[R] NAs in indices

Muenchen, Robert A (Bob) muenchen at utk.edu
Tue Sep 4 14:35:34 CEST 2007


Thanks to both Charles and Jim for such helpful info. 

The help file ?"[.data.frame" is just great. Too bad it is so hard to
find!

I had used na.strings on read.table but had gotten it in my head that it
was for numeric missing value codes. But of course, "strings is
strings"! That took care of periods everywhere & I was able to use my
original approach to get rid of some 99's and 999's that applied only to
certain columns (na.strings would zap them for all columns).

Jim's suggestion to add "which" makes perfect sense. I really don't like
the idea of referencing x[NA] even though x[c(T,T,F,F,NA,F)] might make
it obvious which were wanted. I'm surprised I didn't get caught by that
long ago.

Cheers,
Bob

 
> -----Original Message-----
> From: Charles C. Berry [mailto:cberry at tajo.ucsd.edu]
> Sent: Sunday, September 02, 2007 2:33 PM
> To: Muenchen, Robert A (Bob)

--*--

The problem: List every header field that appears under "-----Original Message-----" in the post on NAs in indices, together with its value.

--*--

Within PBEsol, YScC3N6 in Cm, no. 8 (remark: doubtful) is found to have an orientationally averaged effective hole mass (harmonic average) of 1.288 mₑ.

Simulation summary

Compound, Symmetry, Functional, Remark, Result
tetragonal GaNiV, I4mm, PBEsol, -, ρ_0λ averaged over transport directions 11.71 10⁻¹⁶ Ω m²; ρλ figure of merit for basal-plane transport 10.81 10⁻¹⁶ Ω m²; c-axis resistivity scaling figure of merit (ρ_0λ) 14.05 10⁻¹⁶ Ω m²; VRH Poisson's ratio 0.312; isotropic aggregate V_P 6.039 km s⁻¹; isotropic aggregate V_S 3.158 km s⁻¹
TiTaC, R3m, PBEsol, -, ρ_0λ averaged over transport directions 10.09 10⁻¹⁶ Ω m²; ρλ figure of merit for basal-plane transport 11.70 10⁻¹⁶ Ω m²; c-axis resistivity scaling figure of merit (ρ_0λ) 7.909 10⁻¹⁶ Ω m²; VRH Poisson's ratio 0.394
ScAu2Sb, I4/mmm, PBEsol, -, ρ_0λ averaged over transport directions 12.59 10⁻¹⁶ Ω m²; ρλ figure of merit for basal-plane transport 15.20 10⁻¹⁶ Ω m²; c-axis resistivity scaling figure of merit (ρ_0λ) 9.366 10⁻¹⁶ Ω m²; VRH Poisson's ratio 0.403; isotropic aggregate V_P 3.478 km s⁻¹; isotropic aggregate V_S 1.404 km s⁻¹
hexagonal TaWSi2, P-6m2, PBEsol, -, ρ_0λ averaged over transport directions 12.01 10⁻¹⁶ Ω m²; ρλ figure of merit for basal-plane transport 10.45 10⁻¹⁶ Ω m²; c-axis resistivity scaling figure of merit (ρ_0λ) 17.11 10⁻¹⁶ Ω m²; VRH Poisson's ratio 0.376
tetragonal ordered Zr0.5Hf0.5Ru, P4/mmm, PBEsol, -, ρ_0λ averaged over transport directions 18.46 10⁻¹⁶ Ω m²; ρλ figure of merit for basal-plane transport 18.61 10⁻¹⁶ Ω m²; c-axis resistivity scaling figure of merit (ρ_0λ) 18.15 10⁻¹⁶ Ω m²; VRH Poisson's ratio 0.299; isotropic aggregate V_P 5.331 km s⁻¹; isotropic aggregate V_S 2.854 km s⁻¹
tetragonal ZnCu2Au, I-4m2, PBEsol, -, ρ_0λ averaged over transport directions 7.737 10⁻¹⁶ Ω m²; ρλ figure of merit for basal-plane transport 8.152 10⁻¹⁶ Ω m²; c-axis resistivity scaling figure of merit (ρ_0λ) 7.021 10⁻¹⁶ Ω m²; VRH Poisson's ratio 0.383; isotropic aggregate V_P 4.143 km s⁻¹; isotropic aggregate V_S 1.801 km s⁻¹
trigonal ZrAgSe2, P-3m1, PBEsol, -, ρ_0λ averaged over transport directions 17.33 10⁻¹⁶ Ω m²; ρλ figure of merit for basal-plane transport 12.52 10⁻¹⁶ Ω m²; c-axis resistivity scaling figure of merit (ρ_0λ) 74.85 10⁻¹⁶ Ω m²; VRH Poisson's ratio 0.361; isotropic aggregate V_P 4.149 km s⁻¹; isotropic aggregate V_S 1.936 km s⁻¹
tetragonal GaZn2Ti, P4/mmm, PBEsol, -, ρ_0λ averaged over transport directions 14.47 10⁻¹⁶ Ω m²; ρλ figure of merit for basal-plane transport 13.29 10⁻¹⁶ Ω m²; c-axis resistivity scaling figure of merit (ρ_0λ) 17.61 10⁻¹⁶ Ω m²; VRH Poisson's ratio 0.235; isotropic aggregate V_P 5.559 km s⁻¹; isotropic aggregate V_S 3.273 km s⁻¹
hexagonal PtLaTe, P-6m2, PBEsol, -, ρ_0λ averaged over transport directions 16.44 10⁻¹⁶ Ω m²; ρλ figure of merit for basal-plane transport 26.49 10⁻¹⁶ Ω m²; c-axis resistivity scaling figure of merit (ρ_0λ) 9.350 10⁻¹⁶ Ω m²; VRH Poisson's ratio 0.302; isotropic aggregate V_P 3.873 km s⁻¹; isotropic aggregate V_S 2.063 km s⁻¹
MgMoCu2, P4/mmm, PBEsol, -, ρ_0λ averaged over transport directions 9.997 10⁻¹⁶ Ω m²; ρλ figure of merit for basal-plane transport 8.021 10⁻¹⁶ Ω m²; c-axis resistivity scaling figure of merit (ρ_0λ) 19.71 10⁻¹⁶ Ω m²; VRH Poisson's ratio 0.301; isotropic aggregate V_P 5.391 km s⁻¹; isotropic aggregate V_S 2.878 km s⁻¹
tetragonal InNiMg, I4mm, PBEsol, -, ρ_0λ averaged over transport directions 11.83 10⁻¹⁶ Ω m²; ρλ figure of merit for basal-plane transport 10.30 10⁻¹⁶ Ω m²; c-axis resistivity scaling figure of merit (ρ_0λ) 16.80 10⁻¹⁶ Ω m²; VRH Poisson's ratio 0.308; isotropic aggregate V_P 4.322 km s⁻¹; isotropic aggregate V_S 2.275 km s⁻¹
tetragonal SnIn2ZnSr, I4mm, r2SCAN, doubtful, ρ_0λ averaged over transport directions 30.57 10⁻¹⁶ Ω m²; ρλ figure of merit for basal-plane transport 25.04 10⁻¹⁶ Ω m²; c-axis resistivity scaling figure of merit (ρ_0λ) 54.75 10⁻¹⁶ Ω m²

--*--

Output for this task:
- From: Charles C. Berry [mailto:cberry at tajo.ucsd.edu]
- Sent: Sunday, September 02, 2007 2:33 PM
- To: Muenchen, Robert A (Bob)